▶ [Excerpted passage]:
----------
GeM²A

EDGE - Data Mining Analytical Engine

From 2014 until 2015

EDGE is a data mining Application Programming Interface (API) developed by the Laboratory for Geometric Modeling and Multimedia Algorithms at UM FERI for Solverminds Solutions & Technologies (shortly SVM), a software and analytics solution company from India specialized in providing enterprise application and analytical solutions for maritime transport.

Problem

In recent years, we have been witnessing a rapid growth of heterogeneous data sources and streams, which poses new challenges for efficient visualization and knowledge discovery. Recognizing relations and hidden patterns within the data is still a major challenge in the machine learning and data mining. EDGE addresses these problems by decomposing the data into a cluster hierarchy, on top of which various machine learning algorithms fit geometrical surfaces, by which prediction of targeted attributes are made. Moreover, new visualization and statistical analysis is performed over the hierarchy in order to provide better understanding of the underlying relationships within the data.

Goals

EDGE has the following goals:

Develop a data mining platform which is capable of searching for hidden relationships and patterns within large high-dimensional multimodal data.
Represent the data in novel ways, understandable and useful to the data owner with new visual and statistical analytics.
----------
▶ [Try it]: According to the passage on the EDGE data mining engine, in which kind of transport does Solverminds Solutions & Technologies specialize with its enterprise application and analytical solutions?

▶ [Given entries]:
----------
Relaxed structures from a DFT study of interstitial Mg in La2O3 (P-3m1)

They can include metastable forms and reference structures, such as a clean host or a free molecule. Learned potentials proposed many of the starting structures, and made any amorphous part.

A periodic cell (La24MgO36, charge +2), relaxed in r2SCAN:
61
Lattice="7.8705 0 -6.1266 -3.9353 6.8161 -6.1266 3.9353 6.8161 6.1266" pbc="T T T"
Mg 3.939 6.819 -9.192
O 2.206 5.812 -8.247
O 5.673 5.823 -8.247
O 3.933 8.818 -8.247
La 3.939 4.411 -7.403
La 1.852 8.021 -7.409
La 6.019 8.021 -7.4
O 5.905 3.414 -6.129
O 0.007 6.817 -6.127
O 5.904 10.226 -6.13
O 3.934 6.819 -5.859
La 7.867 2.408 -4.852
La -1.848 5.613 -4.855
La 5.789 12.43 -4.851
La 2.019 5.685 -4.555
La 5.874 5.723 -4.558
La 3.916 9.049 -4.557
La 4.032 2.176 -4.543
La -0.135 9.056 -4.541
La 7.91 9.221 -4.542
O 6.133 0.999 -4.013
O 7.853 4.518 -3.955
O -0.013 4.572 -3.956
O -2.202 7.822 -4.017
O 3.969 11.362 -3.953
O 7.877 11.63 -4.012
O 3.95 4.474 -3.947
O 1.9 7.979 -3.949
O 5.957 8.002 -3.947
O 3.948 2.244 -2.174
O -0.016 2.345 -2.181
O 9.785 5.632 -2.184
O -0.033 9.092 -2.174
O 7.89 9.117 -2.173
O 2.038 12.477 -2.181
O 1.954 5.688 -2.144
O 5.905 5.668 -2.146
O 3.947 9.101 -2.144
La 1.917 1.135 -1.573
La 7.829 4.413 -1.587
La -0.095 4.648 -1.588
La 9.866 7.911 -1.572
La 0.023 11.408 -1.576
La 4.073 11.397 -1.587
La 3.918 4.544 -1.5
La 5.914 7.94 -1.499
La 1.975 7.97 -1.5
O 1.952 3.408 0.041
O 5.902 3.396 -0.05
O -0.01 6.828 -0.045
O 3.937 6.818 -0.002
O 7.881 6.803 0.04
O 1.971 10.234 0.044
O 5.916 10.231 -0.047
La 1.957 5.695 1.496
La 5.899 5.665 1.495
La 3.953 9.088 1.498
O 3.926 4.534 2.139
O 5.919 7.949 2.141
O 1.964 7.966 2.143
O 3.933 6.817 5.857

A periodic cell (La24MgO36), relaxed in r2SCAN:
61
Lattice="7.8705 0 -6.1266 -3.9353 6.8161 -6.1266 3.9353 6.8161 6.1266" pbc="T T T"
Mg 4.527 6.511 -9.376
O 1.902 5.545 -8.325
O 5.925 5.718 -8.17
O 3.974 9.282 -8.187
La 2.058 7.885 -7.706
La 3.919 4.51 -7.457
La 5.928 8.048 -7.45
O 5.894 3.424 -6.139
O 0.143 6.754 -6.096
O 6.001 10.305 -6.094
O 3.873 6.832 -5.984
La -1.657 5.507 -5.136
La 3.861 2.253 -4.574
La 7.822 2.32 -4.585
La 1.989 5.726 -4.589
La 5.876 5.712 -4.604
La -0.056 9.072 -4.629
La 3.875 9.068 -4.647
La 7.902 9.181 -4.577
La 5.899 12.537 -4.637
O -1.989 7.731 -4.084
O 5.775 1.213 -4.005
O 0.019 4.521 -3.997
O 3.929 4.529 -3.966
O 7.832 4.6 -3.969
O 5.919 7.999 -4.021
O 3.907 11.349 -4.01
O 8.102 11.523 -4.045
O 1.914 7.982 -3.931
O -0.008 2.304 -2.179
O 5.846 5.715 -2.19
O 9.797 5.719 -2.19
O 3.922 9.016 -2.237
O -0.066 9.1 -2.19
O 7.847 9.163 -2.185
O 3.899 2.257 -2.12
O 1.961 5.679 -2.143
O 1.971 12.465 -1.979
La 3.999 11.257 -1.627
La 1.916 1.177 -1.492
La 3.93 4.516 -1.498
La -0.044 4.57 -1.519
La 7.83 4.639 -1.488
La 1.92 7.953 -1.507
La 5.903 7.967 -1.532
La 9.836 7.987 -1.478
La -0.1 11.391 -1.531
O 11.663 6.88 -0.082
O 0.027 6.906 -0.003
O 7.813 6.853 -0.015
O 2.04 10.103 0.01
O 5.895 10.155 -0.04
O 1.935 3.373 0.052
O 5.822 3.49 0.06
O 3.929 6.825 0.057
La 5.854 5.646 1.526
La 1.931 5.711 1.502
La 3.93 9.02 1.511
O 3.89 4.555 2.199
O 5.866 7.891 2.242
O 1.95 7.966 2.204

A periodic cell (La24MgO36, charge +1, atomic moments summing to 0.5 μB), relaxed in r2SCAN:
61
Lattice="7.8705 0 -6.1266 -3.9353 6.8161 -6.1266 3.9353 6.8161 6.1266" pbc="T T T"
Mg 4.611 6.438 -9.125
O 2.019 5.545 -8.33
O 4.039 9.229 -8.242
O 5.781 5.768 -7.657
La 2.051 7.912 -7.646
La 3.833 4.378 -7.296
La 5.994 8.164 -7.321
O 5.887 3.222 -6.111
O 0.115 6.831 -6.131
O 6.076 10.357 -6.106
O 3.689 6.927 -5.921
La -1.786 5.581 -5.288
La 5.854 5.729 -4.687
La 5.931 12.477 -4.661
La 3.963 2.186 -4.575
La 7.864 2.3 -4.618
La 1.917 5.748 -4.56
La -0.1 9.043 -4.617
La 3.815 9.059 -4.631
La 7.952 9.202 -4.535
O 3.911 4.517 -4.079
O 7.81 4.594 -4.061
O 5.909 8.005 -4.091
O 5.9 1.108 -3.954
O -0.142 4.619 -3.962
O 3.937 11.368 -4.01
O -2.019 7.627 -3.948
O 1.865 7.99 -3.879
O 8.172 11.577 -3.925
O 5.836 5.7 -2.255
O 9.781 5.695 -2.258
O -0.001 2.342 -2.215
O 3.946 2.269 -2.183
O 3.923 9.044 -2.242
O -0.086 9.125 -2.208
O 1.935 5.638 -2.122
O 7.826 9.12 -2.148
O 1.997 12.485 -2.027
La 4.03 11.289 -1.654
La 1.934 1.215 -1.575
La 7.814 4.623 -1.556
La 5.852 7.93 -1.552
La -0.086 11.406 -1.62
La 3.94 4.521 -1.534
La -0.089 4.571 -1.537
La 1.92 7.968 -1.482
La 9.856 7.959 -1.496
O 5.814 10.175 -0.053
O 5.874 3.46 -0.013
O 3.958 6.835 -0.021
O 7.855 6.79 -0.001
O 0.119 7.027 0.027
O 2 10.124 -0.011
O 1.93 3.27 0.053
La 1.929 5.736 1.458
La 5.882 5.665 1.483
La 3.933 9.1 1.491
O 3.905 4.557 2.118
O 5.88 7.924 2.175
----------
▶ [Result of the exercise]: Maritime transport.